Nowhere can I find New Testament writers calling God’s people sinners.
That is except possibly one place.
Paul called the people of God, even at their worst, saints (see those Corinthians in 1 Cor. 1:2), but he did speak of himself as the chief of sinners (1 Tim. 1:15). I wonder though if this was more of a reference to all that Christ saved him from than a reference to his self-consciousness as a Christian believer? This appears intended more to demonstrate the radical lengths God’s vastly gracious gospel goes in saving sinners no matter what their sins than in defining the fundamental identity marker for the Christian believer. Paul was deeply conscious of what God had saved him from and what God had saved him to.

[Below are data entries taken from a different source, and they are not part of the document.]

{"formula": "NdCrO4", "sg": "I4_1/amd", "xc": "r²SCAN+U", "density [g/cm³]": 5.02, "energy above competing phases [meV/atom]": -4}
{"formula": "ZnHfF6", "sg": "P42/m", "xc": "HSE06", "calculated least direct gap [eV]": 8.60}
{"formula": "Ca2AsBr", "sg": "R-3m", "xc": "HSEsol", "magnetic moment [μB/atom]": 0.00}
{"formula": "Na2V4O9", "sg": "P4/n", "xc": "r²SCAN+U+rVV10", "magnetic moment [μB/atom]": 0.00}
{"formula": "Ra2GdBiO6", "sg": "P63mc", "xc": "r²SCAN", "remark": "the magnetic order is undecided", "largest atomic moment [μB]": 6.81, "magnetisation [T]": 0.45, "lead of parallel spins over the best other order [meV per magnetic atom]": 0.0}
{"formula": "NaFeBO3", "sg": "P6_3/m", "xc": "r²SCAN+U", "magnetic moment [μB/atom]": 0.00}
{"formula": "Mn2FeSi", "sg": "I-4m2", "xc": "r²SCAN", "formation energy [eV/atom]": -0.23}
{"formula": "Li2MgSiO4", "sg": "I-4", "xc": "PBEsol", "density [g/cm³]": 2.62}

Calculated properties

compound & symmetry & method & cell volume per atom [A^3/atom] \\
\hline
Zr2SeS & Ama2 & GFN1-xTB (tight binding) & 21.2 \\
Simulation summary

At the rev-vdW-DF2//r²SCAN+rVV10 level, the etch step (*O)2SiF2 + HF(g) + HF(g) → (*O)SiF3 + *OH + HF(g) (HF breaking the Si-O back bond, with a second HF as the proton's relay; once the site has reacted with 1 HF) on amorphous SiO2 with 1.4 × 10¹⁴ free OH groups/cm² (site: Si, initial bonds: F 1.58 Å, F 1.58 Å, O 1.59 Å, O 1.60 Å, bond broken: 1.60 Å, cell area: 1.45 nm²) (remark: r2SCAN+rVV10 missed its lab check on barriers; one patch of a glass that a learned potential made; one site of one small amorphous model; the surface is metastable, as it has a lower form) shows a transition-state energy (relative to the separated reactants) of -0.26 eV and a reverse barrier (from the adsorbed products) of 0.54 eV. According to LDA, wurtzite Al0.67Sc0.33N doped with 8.33% Y on the cation sites ((0001) film, -2% biaxial strain, Al28Sc16Y4N48 SQS cell, homogeneous polarization switching via the h-BN-like structure) (remark: the same calculation in r2SCAN+rVV10 missed its lab check; real films switch at far lower fields) has an intrinsic coercive field from the path's steepest slope (forward) of 56.1 MV/cm and an intrinsic coercive field from the path's steepest slope (backward) of 52.5 MV/cm.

It is good for us to remember who we were apart from Christ and who we are in Christ. The structure of Paul’s letters demonstrate that it is imperative we remember both. There are those in charismatic circles who seem to want us to forget entirely who we were and those in Reformed circles who seem to minimize who we are. Rehearsing the fact that you were a child of wrath reminds us of all that we have been saved from, and remembering that we are sons of God reminds us of what we have been saved to. Both are critical. Otherwise Paul wouldn’t structure his letters to remind us of these realities in the way he does. Nor should Christians only do one at the exclusion of the other. Depressive defeatism and overly optimistic triumphalism are both errors.
Piper thought this question might be contextually dependent: if you are a pastor surrounded by those who are continuously walking around defeated you need to emphasize saint, and if you are a pastor surrounded by those who walk around treating their sin lightly you need to emphasize sinner. I understand what he is getting at, but I’m not certain this is correct. I don’t know that Paul thought that this was a contextual issue.
Paul may go a little more Romans 1 and Ephesians 2:1-3 and jump into warning mode on those who minimize their sin, but I’m not certain he would—at the identity level—call true saints sinners. Would he name them presently in categories that belong both to their sinful past and their eternal inheritance? Wouldn’t this obstruct the privileges of the believer as God’s beloved sons in the family with big brother Jesus? Paul didn’t keep his beloved churches from sin by labeling them as simultaneously inside the realm of sin and inside the realm of righteousness. I don’t see him calling believers simultaneously saints and sinners, but I do see him reminding believers of who they were and who they are now.
Dr. Martyn Lloyd-Jones summed Paul’s appeal to the people of God in his use of indicatives and imperatives in the phrase: “Be who are!” And from what I’ve been seeing lately, this does not mean, be a sinner and a saint. Rather it means, be a saint, and put sin to death and put righteousness on accordingly.
You have a new name. You are new creation. Act like it.
But I admit: I’m still working through this. Thoughts?